APY supports HTTPS out of the box. To test with a self-signed signature, create a certificate and key by running:

openssl req -new -x509 -keyout server.key -out server.crt -days 365 -nodes

Then run APY with --sslKey server.key --sslCert server.crt, and test with HTTPS and the -k argument to curl (-k means curl accepts self-signed or even slightly "lying" signatures):

curl -k -G --data "mode=kaz-tat&q=Сен+бардың+ба?" https://localhost:2737/analyze

If you have a real signed certificate, you should be able to use curl without -k for the domain which the certificate is signed for:

curl -G --data "mode=kaz-tat&q=Сен+бардың+ба?" https://oohlookatmeimencrypted.com:2737/analyze

Remember to open port 2737 to your server.


A gateway for APY is located in the same SVN directory and provides functionality such as silently intercepting and forwarding requests, and aggregating APY instance capabilities for overriding /list requests. For example, a gateway provided access to two servers with varied capabilities, in terms of language pairs, will report aggregated capabilities to the client, hiding the existence of two servers.

A list of APY servers is a required positional argument; an example server list is provided in the same SVN directory. If the gateway is requested to run on a already occupied port, it will attempt to traverse the available ports until it can bind on to a free one.

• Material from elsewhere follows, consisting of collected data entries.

ThFeAsN [No. 129] / r²SCAN / EFG V$_{zz}$ (As) -2.02 ×10²¹ V/m² / As quadrupolar asymmetry parameter η$_{Q}$ 0.31 / magnitude of the As quadrupole coupling constant 15.2 MHz / highest As NQR frequency 7.72 MHz / EFG V$_{zz}$ (N) 0.85 ×10²¹ V/m² / N quadrupolar asymmetry parameter η$_{Q}$ 0.34
PoCl$_{6}$F$_{2}$ [No. 2] / r2SCAN+rVV10 / minimum Cl–Cl interatomic distance 2.01 Å / nearest-neighbour bond length d(Po–F) 2.24 Å / nearest-neighbour bond length d(Po–Cl) 2.55 Å
Li$_{4}$RuTcO$_{6}$ [No. 5] / r²SCAN / m$_{h}$* (∥ b) 22 m₀ / hole eff. mass (12° from ab-plane normal) 29 m₀ / hole effective mass at 12 degrees from the crystallographic a direction 43 m₀
Ba$_{2}$CaZn$_{3}$ [No. 65] / r²SCAN / mean Bader effective charge Q$_{B}$ of Ba 1.02 e / mean Bader effective charge Q$_{B}$ of Ca 1.29 e / mean Bader effective charge Q$_{B}$ of Zn -1.11 e
Cu$_{6}$InGe [No. 187] / r²SCAN / EFG V$_{zz}$ (Ge) -2.23 ×10²¹ V/m² / Ge quadrupolar asymmetry parameter η$_{Q}$ 0.00 / magnitude of the Ge quadrupole coupling constant 10.6 MHz / highest Ge NQR frequency 1.76 MHz
Cu4ScS4 [I-42m] / r²SCAN / Cu 3d contribution to N(E$_{F}$) in states per eV per Cu atom 0.68 / Sc 3d contribution to N(E$_{F}$) in states per eV per Sc atom 0.38 / S 3p contribution to N(E$_{F}$) in states per eV per S atom 0.61
Ba3Sb2 [R-3c] / r2SCAN+rVV10 / theoretical smallest direct gap 1.36 eV / bandgap calculated with spin–orbit coupling (SOC) 1.19 eV
Ba$_{2}$PdPH [No. 11] / r2SCAN+rVV10 / number of electrons in occupied 1s states per H atom 1.4 / occupied H 1s band centre relative to the VBM -4.73 eV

The gateway currently operates on a Fastest paradigm load balancer that continuously adapts to changing circumstances by basing its routing on the client's requests. On initialization, all servers are assigned a weight of 0 and consequently, each server will be eventually utilized as the gateway determines the server speeds. The gateway stores a moving average of the last x requests for each (mode, language) and forwards requests to the fastest server as measured in units of response time per response length.

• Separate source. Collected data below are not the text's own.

Simulation summary

compound, symmetry, system, theory, remark, result
"acidic Sn–O hydrolysis (cluster: Sn(OH)3-OSn(OH)3, model for: SnO2, etchant: aq. H3O⁺)", -, hydrolysis in 1 M etchant with 3 extra explicit solvent waters, ωB97M-V/SMD//B3LYP-D4, "this method missed its lab check; includes the metal's uptake of water; the metal may hold too few waters; forms with a further bridge, which can be much lower, were left out", electronic energy of the reactant complex relative to the isolated reactants -168.6 kJ mol⁻¹; electronic energy change from isolated reactants to the transition state for tin–oxygen bond cleavage -118.9 kJ mol⁻¹; electronic energy of the product complex relative to the isolated reactants -145.4 kJ mol⁻¹
gas-phase DEA reaction TiO(OH)2 + e⁻ → Ti(OH)2 + O⁻, -, -, B2GP-PLYP-D3(BJ)//ωB97X-D3(BJ), not checked against measurements, thermodynamic energy threshold E_thr at 0 K 5.63 eV
clean iridium (111) surface, -, "reaction aniline → NHPh* + H* (by N-H scission), in-plane cell area 1.02 nm²", RPBE//r2SCAN+rVV10, r2SCAN+rVV10 missed its lab check on barriers, reaction barrier from the adsorbed state 1.03 eV; ETS relative to the separated reactants 0.75 eV
gas-phase reaction WCl5 + HCOOH → W(HCOO)Cl4 + HCl, -, -, PBE0-D3(BJ)//ωB97X-D3(BJ), the same calculation in ωB97M-V missed its lab check on transition metals' reaction enthalpies; strong spin-orbit coupling is left out, H(products) − H(reactants) at 298 K -12.9 kJ mol⁻¹
an O vacancy in amorphous In-Ga-Zn oxide (In:Ga:Zn = 4:1:1), -, -, HSE, "a learned potential made the glass; probably too shallow; leaves out levels buried in the valence band; some of its traps are shallow in r2SCAN, and may ionise in a larger cell", "σ of the occupied KS defect level over sites, charge 0 0.36 eV"
the reaction Ni(acac)2(g) + 2 SiH4(g) → NiSi2(s) + 3 C2H2(g) + 4 CO(g) + 8 H2(g), -, acac: acetylacetonate, rev-vdW-DF2, "this method missed its lab check, putting depositions too far uphill", "E_elec(products) − E_elec(reactants) 11.93 eV; thermodynamic driving force as ΔG of reaction at 200 °C, each gas at 1 bar 2.42 eV; thermodynamic driving force as ΔG of reaction at 300 °C, each gas at 1 bar 0.76 eV; thermodynamic driving force as ΔG of reaction at 400 °C, each gas at 1 bar -0.92 eV"
"aluminum-doped HfO2 in the polar Pca2_1 phase, Al on 6.25% of cation sites with compensating V_O on 1.56% of O sites", -, "εxx = εyy = 0% referred to the polar phase's (111) plane, this phase's own lowest-energy orientation, one SQS realization, Hf30Al2O63", HSE06 on r2SCAN+rVV10 geometries, not checked against measurements, "offset of the highest occupied level from that of the polar Pca2_1 film, aligned at the anions 0.00 eV; E_CBM − E_CBM(polar Pca21 film), aligned at the anions 0.00 eV"
missing O atom near the interface of Al2O3 with 4H-SiC(0001), -, "0.8 Å into the amorphous Al2O3 from interface 1, the Si face, (0001), of 4H-SiC against Al2O3, total charge +1, reaction: H in the O vacancy → the vacancy + H on a nearby anion", HISS, one path at one site in one model; the products have a lower arrangement; not checked against measurements, barrier height for the reverse reaction 0.18 eV; EFS − EIS 2.70 eV
zinc-blende GeSi, F-43m, Bi on Ge's site, DD-RSH-CAM, -, "nearest-neighbour Bi–Si distance, charge state +1 2.60 Å; displacement of Bi from the lattice site in charge state +1 0.04 Å"
the gas-phase dissociative electron attachment e⁻ + GeF3(OH) → GeF2(OH) + F⁻, -, -, ωB97M-V//ωB97X-D3(BJ), not checked against measurements, thermodynamic energy threshold E_thr at 0 K 1.94 eV
β-Ga2O3, C2/m, "vacancy of O next to a vacancy of O, on the O site with 3 Ga neighbours at a mean 1.91 Å and the O site with 3 Ga neighbours at a mean 1.87 Å, net spin 1 μB at charge +3 and 0 μB at charge +2, in a metastable form at charge +3", HSE, "one charge is never the lowest (negative U); the pair isn't bound at some charges; the host also self-traps holes; such barriers missed their lab check, and real ones can be far lower", "classical barrier to hole trapping by the defect in charge state +2, from configuration-coordinate curves 0.04 eV; non-radiative hole-capture barrier by Marcus theory, starting from charge state +2 0.06 eV"
tetragonal (P42/nmc) ZrO2 with Zn on 3.12% of the cation sites and compensating vacancies on 1.56% of the O sites, -, "clamped to the polar phase's (111) plane at +2% biaxial strain, in its own lowest orientation, one quasi-random Zr31ZnO63 cell", r2SCAN+rVV10, "the tetragonal cell is distorted, and is tetragonal only on average", unit-cell volume per cation site 34.19 Å³; mean in-plane stress (tensile positive) 2.5 GPa
bare (10-10) face of AlN, -, "surface Al atom (bonded to 3 N, and to O of the adsorbate; level with the adsorbate-free surface's top heavy atom; Al-N 1.80 to 1.90 Å, Al-adsorbate O 1.86 Å) beside reacted acetic acid (split into C2H3O2 (on Al) and H (on N)), coverage 1.08 × 10¹⁴ cm⁻²", HSE06 ΔSCF on r2SCAN+rVV10 geometries, "its lab check passed, but had no case like this; its calibration, in a metal, may not carry over; other products may be lower", "Al 2p3/2 BE (vs. E_vac of the adsorbate-free surface, one-point calibration to experiment) 77.86 eV"
La-doped zinc-blende Ga0.75Sc0.25N (12.5% of cations replaced), -, "fully relaxed Ga30Sc12La6N48 supercell, one special quasi-random structure", r2SCAN+rVV10, -, unit-cell volume per cation site 26.09 Å³
thermal ALD cycle Ni(PF3)4 → purge → Al(C2H5)3 → purge for NiAl on the Al/Ni-terminated (110) surface of NiAl, -, "doses: 10 Pa for 2 s then 100 Pa for 10 s, with 5 s purges", a mean-field microkinetic model on optB88-vdW//rev-vdW-DF2 (worse than guessing on published processes), "this model missed its lab check; no growth of NiAl, with solid C favoured; that may be false, as this functional puts deposition too far uphill", "net GPC (Al, 100 °C) 0.00 atoms/nm²; net GPC (Ni, 100 °C) 0.00 atoms/nm²; net GPC (Al, 200 °C) 0.00 atoms/nm²; net GPC (Ni, 200 °C) 0.00 atoms/nm²"
In2O3 in the amorphous state, -, "O atom (bonded to 4 In at 2.10 to 2.27 Å), pristine, quenched model 2", LAK on r2SCAN geometries, such values missed their lab check; a learned potential made the glass, oxygen-17 quadrupolar coupling C_Q 1.47 MHz
gas-phase reaction PI3 + NH3 → PI2(NH2) + HI, -, -, ωB97M-V//PBE0-D3(BJ), not checked against measurements; the barrier from the reactants' complex may be much higher, "single-step enthalpy of the transition state relative to separated reactants at 298 K 30.9 kJ mol⁻¹; activation Gibbs energy ΔG‡ at 298 K and 1 bar for a single step, with separated reactants as the zero of energy 73 kJ mol⁻¹; activation Gibbs energy ΔG‡ at 500 K and 1 bar for a single step, with separated reactants as the zero of energy 102 kJ mol⁻¹; activation Gibbs energy ΔG‡ at 700 K and 1 bar for a single step, with separated reactants as the zero of energy 131 kJ mol⁻¹"
"As dangling bond (backed by one Al, one Ga and one In) with added H near the interface of Al2O3 on As-terminated In0.5Ga0.5As(001)", -, "site in In0.5Ga0.5As, distance to interface 2 = 0.8 Å, lower (001) face with As termination, next to Al2O3", r²SCAN, one site in one model; the carrier is trapped on other atoms nearby; a lower structure may be missing; not checked against measurements, "hydrogen binding energy (positive when bound, relative to the free atom) for a charge-conserving reaction at q = 0 2.71 eV"
gas-phase reaction Co(iPr-dad)2 → Co(iPr-dad) + iPr-dad, -, "iPr-dad: 1,4-diisopropyl-1,4-diazabutadiene", r2SCAN+rVV10//PBE0-D3(BJ), not checked against measurements; a ground state's spin is unsure, 298 K enthalpy of reaction 339.3 kJ mol⁻¹
"antipolar orthorhombic (Pbca) Hf0.5Zr0.5O2 with Y on 3.12% of the cation sites, Gd on 3.12% of the cation sites and compensating vacancies on 1.56% of the O sites", -, "stress-free, one quasi-random Hf15Zr15YGdO63 cell", r2SCAN+rVV10, -, effective coordination number of yttrium 6.8; average bond length lav of Y 2.265 Å; effective coordination number of hafnium 6.8; average bond length lav of Hf 2.133 Å; effective coordination number of zirconium 6.7; average bond length lav of Zr 2.146 Å
gaseous BMe2Br⁺, -, "doublet, cation of: bromodimethylborane", ωB97X-D3(BJ), -, vibrational zero-point energy 2.066 eV
gaseous ZnMe(SH), -, name: methyl(sulfanyl)zinc, binary-encounter-Bethe (BEB) theory on Hartree-Fock orbitals with an ωB97M-V threshold, not checked against measurements, total ionisation cross section σ_ion for 10 eV electrons 0.0988 Å²; total ionisation cross section σ_ion for 12 eV electrons 0.705 Å²; total ionisation cross section σ_ion for 15 eV electrons 1.97 Å²; total ionisation cross section σ_ion for 20 eV electrons 4.30 Å²; total ionisation cross section σ_ion for 30 eV electrons 7.25 Å²; total ionisation cross section σ_ion for 50 eV electrons 9.52 Å²
reaction Ru(cod)(CO)3(g) + 19 O3(g) → Ru(s) + 11 CO2(g) + 6 H2(g) + 19 O2(g), -, "cod: 1,5-cyclooctadiene", r2SCAN+rVV10//rev-vdW-DF2, "this method missed its lab check, putting depositions too far uphill", "E_elec(products) − E_elec(reactants) -71.57 eV; thermodynamic driving force as ΔG of reaction at 200 °C, each gas at 1 bar -82.70 eV; thermodynamic driving force as ΔG of reaction at 300 °C, each gas at 1 bar -84.85 eV; thermodynamic driving force as ΔG of reaction at 400 °C, each gas at 1 bar -86.98 eV"
amorphous SiO2 with 4.1 OH per nm², -, "reaction O-H* + Hf(NMe2)4 → O-Hf(NMe2)3* + HNMe2 (Hf(NMe2)4 = tetrakis(dimethylamido)hafnium) at a full inhibitor layer of bis(dimethylamino)dimethylsilane (bound by SiMe2(NMe2)2 + H* → SiC4H12N* + C2H7N; 2.1 per nm²), less one molecule per cell,, 1.45 nm² cell", ωB97M-V//r2SCAN+rVV10, not checked against measurements; one patch of a glass that a learned potential made; the reference layer relaxed to a lower form; the slab has a lower form, "ΔEr for forming the adsorbed products from the non-interacting reactants -2.17 eV; reaction energy to the fully separated products, referenced to the separated reactants -1.43 eV"
isolated B⁰–Al⁰ atom pair, -, "lowest electronic state found, positive when Al carries the partial positive charge", scalar-relativistic r2SCAN, -, dipole moment with the atoms 1.3 Å apart 0.71 D; dipole moment with the atoms 1.4 Å apart 0.84 D; dipole moment with the atoms 1.5 Å apart 0.99 D; dipole moment with the atoms 1.6 Å apart 1.12 D; dipole moment with the atoms 1.8 Å apart 1.35 D
"In-Ga-Zn oxide (amorphous, 3:1:1 metal atomic ratio)", -, "In atom (bonded to 5 O; 3.81 Å from the defect) at an O vacancy holding one H (charge +1; as H on metal; the missing O was bonded to 3 In and 1 Ga; nearest metals Ga at 2.0 Å, In at 2.3 Å, In at 2.4 Å, In at 2.5 Å and In at 2.9 Å)", HSE06 on r2SCAN geometries, "such values missed their lab check, which had only other elements; a learned potential made the glass", ¹¹⁵In NQCC (C_Q) 177 MHz
zinc blende AlN with Ca on 12.5% of the cation sites and Ti on 12.5% of the cation sites, -, "stress-free, one quasi-random Al36Ca6Ti6N48 cell", r2SCAN+rVV10, -, mean net Bader charge of Al 2.48 e; mean net Bader charge of Ti 2.01 e; mean net Bader charge of Ca 1.42 e; mean net Bader charge of N -2.29 e
bare InP(110) facet, -, "reaction MoO2Cl2 → MoO2Cl* + Cl* (dissociative adsorption), in-plane supercell area 1.47 nm²", RPBE//r2SCAN+rVV10, r2SCAN+rVV10 missed its lab check on barriers, energy barrier measured from the adsorbed state 0.04 eV; ETS relative to separated reactants -0.19 eV; activation energy for the back reaction 0.49 eV
layer of atomic O on the Al-terminated θ-CuAl2(001) surface, -, 5.5 O atoms per nm², rev-vdW-DF2, this method missed its lab check on pure metals, "mean adsorption energy per O atom (O taken from gaseous H2O minus H2, negative if exothermic) -2.33 eV"
the gas-phase addition MoO2F2 + CH3OH → MoO(CH3O)(OH)F2, -, -, ωB97X-D3(BJ), -, product H-O distance for the bond that was broken 3.43 Å; MBO(H···O) for the cleaved bond in the product 0.00; length of the newly formed Mo–O bond in the product 1.83 Å; BO_Mayer(Mo–O) of the new bond in the product 1.09; length of the newly formed H–O bond in the product 0.97 Å; BO_Mayer(H–O) of the new bond in the product 0.94
shandite Ni3S2Sn2, -, structure optimized with r2SCAN, r2SCAN + spin-orbit coupling + Boltzmann transport with a constant mean free path, not checked against measurements, "transverse ordinary magnetoresistance Δρ/ρ0 (three-axis mean, B × mean free path = 100 T·nm) 1.8 %; transverse ordinary magnetoresistance Δρ/ρ0 (three-axis mean, B × mean free path = 1000 T·nm) 48 %; orbital LMR at B × MFP = 100 T nm (mean of three axes) 1.4 %; orbital LMR at B × MFP = 1000 T nm (mean of three axes) 23 %"
gas-phase dissociation HiPr-amd → CH3CHNC(CH3)NHCH(CH3)2 + CH3, -, "parent molecule: N,N'-diisopropylacetamidine", PBE0-D3(BJ)//ωB97X-D3(BJ), not checked against measurements, bond dissociation energy at 0 K 2.99 eV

Currently it uses TCPServer inheriting ThreadingMixIn. A lock on translateNULFlush (which has to have at most one thread per pipeline) ensures that part stays single-threaded (to avoid Alice getting Bob's text).

Try it out

Try testing with e.g.

   export APERTIUMPATH="/path/to/svn/trunk"
   python3 servlet "$APERTIUMPATH" 2737 &
   curl -s --data-urlencode 'langpair=nb|nn' --data-urlencode \
   'q@/tmp/reallybigfile' 'http://localhost:2737/translate' >/tmp/output &
   curl 'http://localhost:2737/translate?langpair=nb%7Cnn&q=men+ikke+den'
   curl 'http://localhost:2737/translate?langpair=nb%7Cnn&q=men+ikke+den'
   curl 'http://localhost:2737/translate?langpair=nb%7Cnn&q=men+ikke+den'

And see how the last three (after a slight wait) start outputting before the first request is done.

Upstart scripts

You can use upstart scripts to automatically run the apy and html-tools on startup and respawn the processes when they get killed. If you don't have upstart installed: sudo apt-get install upstart The following files have to be saved in /etc/init. Make sure the paths are correct!

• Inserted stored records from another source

Computed values

- clean Ru(0001) surface, surface Ru atom (bonded to 9 Ru, and to O of the adsorbate; 0.1 Å above the adsorbate-free surface's top heavy atom) beside intact adsorbed SiMe3(OMe), surface coverage 0.99 nm⁻²: PBEsol ΔSCF on r2SCAN+rVV10 geometries (remark: its lab check passed, but had no case like this) core-level Ru 3d5/2 binding energy (from the Fermi level, calibrated to one measured line) 279.80 eV, core-level Ru 3d5/2 binding-energy shift (relative to the substrate's own line) -0.20 eV
- 4H-SiC, interstitial O (O_i) diffusion, path: the lowest for long-range travel within one plane, charge 0: HSE06 (remark: a rival form or path lies close; not checked against measurements) lowest principal value of the saddle's elastic dipole less the ground state's orientation average (positive if it expands the crystal) -24.4 eV, middle principal value of the saddle's elastic dipole less the ground state's orientation average (positive if it expands the crystal) 11.0 eV, highest principal value of the saddle's elastic dipole less the ground state's orientation average (positive if it expands the crystal) 15.0 eV
- interstitial oxygen in amorphous indium gallium zinc oxide (In:Ga:Zn = 2:1:1), charge 0, as a peroxide ion, with O bonded to In at 2.25 Å, In at 2.34 Å, and O bonded to In at 2.23 Å, In at 2.29 Å, In at 2.30 Å: r²SCAN (remark: a learned potential made the glass) O-O bond length 1.515 Å, highest harmonic wavenumber of the defect's atoms, with the host held 829 cm-1, mean Bader charge of that O -0.74 e
- amorphous 1:3:2 indium-gallium-zinc oxide, Zn atom (bonded to 4 O at 1.92 to 2.04 Å), defect-free, melt-quenched sample 7: HSE06 on r2SCAN geometries (remark: such values missed their lab check; a learned potential made the glass) quadrupole coupling C_Q of ⁶⁷Zn 18.9 MHz
- adsorbate-free GaAs(110), reaction Mg (adatom) + Ga (top layer) → Mg (top layer) + Ga (adatom) (an adatom's exchange into the top layer), 1.35 nm² simulation cell: HSE06-D3(BJ)//r2SCAN+rVV10 (remark: not checked against measurements) activation barrier 1.13 eV, reverse barrier 0.94 eV
- trigonal SiO2 (P3_121, No. 152), α-quartz, uniaxial compression along [2-1-10], all other stress components relaxed: PBEsol true compressive stress (at 20% compressive strain) 9.92 GPa
- AsO2 + Cl⁺ + 2e⁻ channel in the electron ionization of gas-phase AsO2Cl: ωB97M-V//ωB97X-D3(BJ) (remark: not checked against measurements) thermochemical threshold energy at 0 K 15.57 eV
- TiN(111) + 1 ML O (next-layer N sites) + 1/3 ML H (on O), reaction O-H* + Ru(EtCp)(NC4H4) → O-Ru(EtCp)* + pyrrole (Ru(EtCp)(NC4H4) = (ethylcyclopentadienyl)(pyrrolyl)ruthenium), 0.93 nm² periodic slab model: r2SCAN+rVV10 (remark: an unconfirmed saddle) Bader charge of the reacting O atom at the transition state -1.29 e, Bader charge of the reacting H atom at the transition state 0.49 e, Bader charge of the reacting Ru atom at the transition state 0.78 e, Bader charge of the reacting N atom at the transition state -1.31 e
- gas-phase reaction Ru(acac)2(cod) + H2 → RuH(acac)(cod) + Hacac, acac: acetylacetonato, cod: 1,5-cyclooctadiene: ωB97M-V//PBE0-D3(BJ) (remark: not checked against measurements) reaction enthalpy at 298 K 77.2 kJ/mol, Gibbs energy of reaction at 298 K and 1 bar 47 kJ/mol, Gibbs energy of reaction at 500 K and 1 bar 25 kJ/mol, Gibbs energy of reaction at 700 K and 1 bar 5 kJ/mol
- breaking of the gallium–oxygen bond by HF in water in the Ga(OH)2(H2O)–OSn(OH)3 cluster model of indium, gallium, zinc or tin oxide (for example IGZO or ITO), explicit solvation by 3 further H2O, 1 mol dm⁻³ etchant, mechanism in which the metal first coordinates the new ligand: LC-ωPBE-D3(BJ)/SMD//B3LYP-D4 (remark: this method missed its lab check; the metal has fewer neighbors than in many solids, so may react far more easily than its film; the metal may hold too few waters; ωB97M-V's barriers on metals are below measured ones; forms with a further bridge, which can be much lower, were left out) Gibbs energy barrier at 25 °C (largest rise from the reactants or any minimum reached first) 49.3 kJ/mol, log10 of the Eyring rate per bond in s⁻¹ (25 °C, 1 mol/L of etchant) 4.2
- gaseous InF3⁻, doublet, anion of: indium trifluoride: ωB97X-D3(BJ) zero-point energy 0.117 eV
- amorphous 2:1:3 indium-gallium-zinc oxide, In atom (neighbours O at 2.05, 2.08 and 2.20 Å; nearest metal Zn at 3.00 Å; 1.89 Å from the defect) with the most spin in its sphere at an O vacancy (charge +1; the missing O was bonded to 2 In and 2 Zn; nearest metals In at 1.9 Å, Zn at 2.1 Å, In at 2.4 Å, Zn at 2.5 Å and Zn at 3.5 Å): r²SCAN (remark: not checked against measurements; a learned potential made the glass; this method's Ga and In couplings were 30 to 70% too small in two measured radicals; the isotropic part lacks core polarization; this form is never the stable one in HSE06) isotropic ¹¹⁵In hyperfine coupling 3035 MHz, principal ¹¹⁵In hyperfine value (smallest in size) 2945 MHz, principal ¹¹⁵In hyperfine value (middle in size) 2948 MHz, principal ¹¹⁵In hyperfine value (largest in size) 3214 MHz
- a 6-atom Ru cluster on Pt(111), lowest form found, unreacted with the surface: r2SCAN+rVV10 (remark: this method missed its lab check; the program warned about an electronic state) energy per atom relative to the bulk metal 1.28 eV, binding energy per atom against free atoms (positive if bound) 5.39 eV, energy to split into adsorbed clusters of 4 and 2 atoms 1.57 eV, energy to split into adsorbed clusters of 3 and 3 atoms 1.38 eV
- (CH3)3CN* on Mo(110): RPBE//rev-vdW-DF2 (remark: the same calculation in rev-vdW-DF2 missed its lab check) formation energy (against CH4(g), NH3(g) and H2(g)) 2.51 eV
- parallel MoS2 bilayer whose stacking order changes from AbA BcB to AbA CaC as one layer slides over the other, out-of-plane pressure of 8 GPa, stacking labeled bottom to top, anions in uppercase: optB86b-vdW (remark: not checked against measurements; sensitive to the choice of valence shells) energy of a shear domain wall (Frenkel-Kontorova model) 1.826 eV/nm, energy of a tensile domain wall (Frenkel-Kontorova model) 2.951 eV/nm, width of a tensile domain wall (Frenkel-Kontorova model) 3.23 nm
- rutile TiO2 with 1 Ge for Ti in 8 formula units, (110) film clamped to the lattice of SnO2, space group P1, the ideal rutile cell's axes a ≤ b: LDA (remark: the same calculation in r2SCAN+rVV10 missed its lab check; for one orientation of the dopants; the cell is polar, so this may be a frozen ferroelectric's response; r2SCAN+rVV10 missed a lab check of how strain shifts anatase's soft mode; undoped rutile TiO2 comes out much too soft) soft-mode frequency along a 122 cm-1, soft-mode frequency along b 134 cm-1, soft-mode frequency along c 58 cm-1, soft-mode share of the ionic permittivity along a 0.12, soft-mode share of the ionic permittivity along b 0.14, soft-mode share of the ionic permittivity along c 0.75
- clean Cu(100) surface, etch step CH3Cl(g) → CH3 (on 2 Cu) + Cl (on 4 Cu) (CH3Cl breaking its C-Cl bond), in-plane supercell area: 1.01 nm2: transition-state theory on RPBE//r2SCAN+rVV10 (remark: not checked against measurements) log10 of the rate of crossing the barrier in s⁻¹ (from the gas at 1 Torr, per free site, 25 °C) -11.5, log10 of the rate of crossing the barrier in s⁻¹ (from the gas at 1 Torr, per free site, 250 °C) -4.9, log10 of the rate of crossing the barrier in s⁻¹ (from the gas at 1 Torr, per free site, 600 °C) -1.2
- adsorbate-free AlN(10-10), reaction Be (adatom) + Al (top layer) → Be (top layer) + Al (adatom) (incorporation of an adatom), 1.23 nm² simulation cell: ωB97M-V//r2SCAN+rVV10 (remark: not checked against measurements) incorporation energy (negative if favourable) -0.74 eV
- an isolated pair of neutral Ca and Zn atoms, lowest electronic state found, relative to the separate atoms: scalar-relativistic r2SCAN (remark: not checked against measurements) interaction energy (0.5 Å apart) 1115.9 eV, interaction energy (0.6 Å apart) 587.1 eV, interaction energy (0.7 Å apart) 334.2 eV, interaction energy (0.8 Å apart) 204.8 eV, interaction energy (0.9 Å apart) 131.6 eV, interaction energy (1 Å apart) 86.40 eV
- the gas-phase dissociative electron attachment e⁻ + Hdmamp → (CH3)2NCHC(CH3)2OH⁻ + H, parent molecule: 1-dimethylamino-2-methyl-2-propanol: r2SCAN-D4//ωB97X-D3(BJ) (remark: not checked against measurements) thermochemical threshold energy at 0 K 3.60 eV
- wurtzite GaN (P63mc), vacancy of N, in its lowest form at each charge: r²SCAN (remark: one charge would lose its carrier to a band; not checked against measurements) transition level above valence band (+3/+1) -0.20 eV, pressure coefficient of the transition level's height above the valence band (+3/+1) -42 meV/GPa, pressure coefficient of the transition level's depth below the conduction band (+3/+1) 77 meV/GPa
- gas-phase reaction Mn(Me-amd)2 → Mn(Me-amd) + Me-amd, Me-amd: N,N'-dimethylacetamidinato: CCSD(T)//PBE0-D3(BJ) (remark: not checked against measurements; the program warned about an electronic state) bond dissociation enthalpy at 298 K 404.3 kJ/mol
- m-HfO2, Ba_Hf, net magnetization 1 μB (q = +1), 0 μB (q = 0): DD-r2SCAN (remark: the host also self-traps holes; from an extrapolated curve; such barriers missed their lab check, and real ones can be far lower) classical capture barrier from the configuration-coordinate curves (hole capture at charge 0) 0.00 eV, Marcus capture barrier (hole capture at charge 0) 0.00 eV
- antipolar orthorhombic (Pbca) Hf0.5Zr0.5O2 with Al on 3.12% of the cation sites, Ga on 3.12% of the cation sites and compensating vacancies on 1.56% of the O sites, stress-free, one quasi-random Hf15Zr15AlGaO63 cell: LDA (remark: not checked against measurements) shortest edge of the pseudocubic cell 4.956 Å, middle edge of the pseudocubic cell 5.011 Å, longest edge of the pseudocubic cell 5.170 Å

   description "start all apertium services"
   start on startup
           initctl emit apertium_start
   end script  


   description "apertium-apy init script"
   start on apertium_start
   env APERTIUMPATH=/home/user/
   env APYPATH=/home/user/apertium-apy
           python3 $APYPATH/servlet.py $APERTIUMPATH
   end script


   description "apertium-apy gateway init script"
   start on apertium_start
   env APYPATH=/home/user/apertium-apy
   env SERVERLIST=/home/user/serverlist
           python3 $APYPATH/gateway.py $SERVERLIST
   end script 


   description "apertium-html-tools init script"
   start on apertium_start
   env HTMLTOOLSPATH=/home/user/apertium-html-tools
           cd $HTMLTOOLSPATH
           python3 -m http.server
   end script

Use sudo start apertium-all to start all services. Just like the filenames, the jobs are called apertium-apy, apertium-apy-gateway and apertium-html-tools.

The jobs can be independently started by: sudo start JOB

You can stop them by using sudo stop JOB

Restart: sudo restart JOB

View the status and PID: sudo status JOB


  • It should be possible to set a time-out for translation threads, so if a translation is taking too long, it gets killed and the queue moves along.
  • It should use one lock per pipeline, since we don't need to wait for mk-en just because sme-nob is running.
  • http://stackoverflow.com/a/487281/69663 recommends select/polling over threading (http://docs.python.org/3.3/library/socketserver.html for more on the differences) but requires either lots of manually written dispatching code (http://pymotw.com/2/select/) or a framework like Twisted.
  • some language pairs still don't work (sme-nob?)
  • hfst-proc -g doesn't work with null-flushing (or?)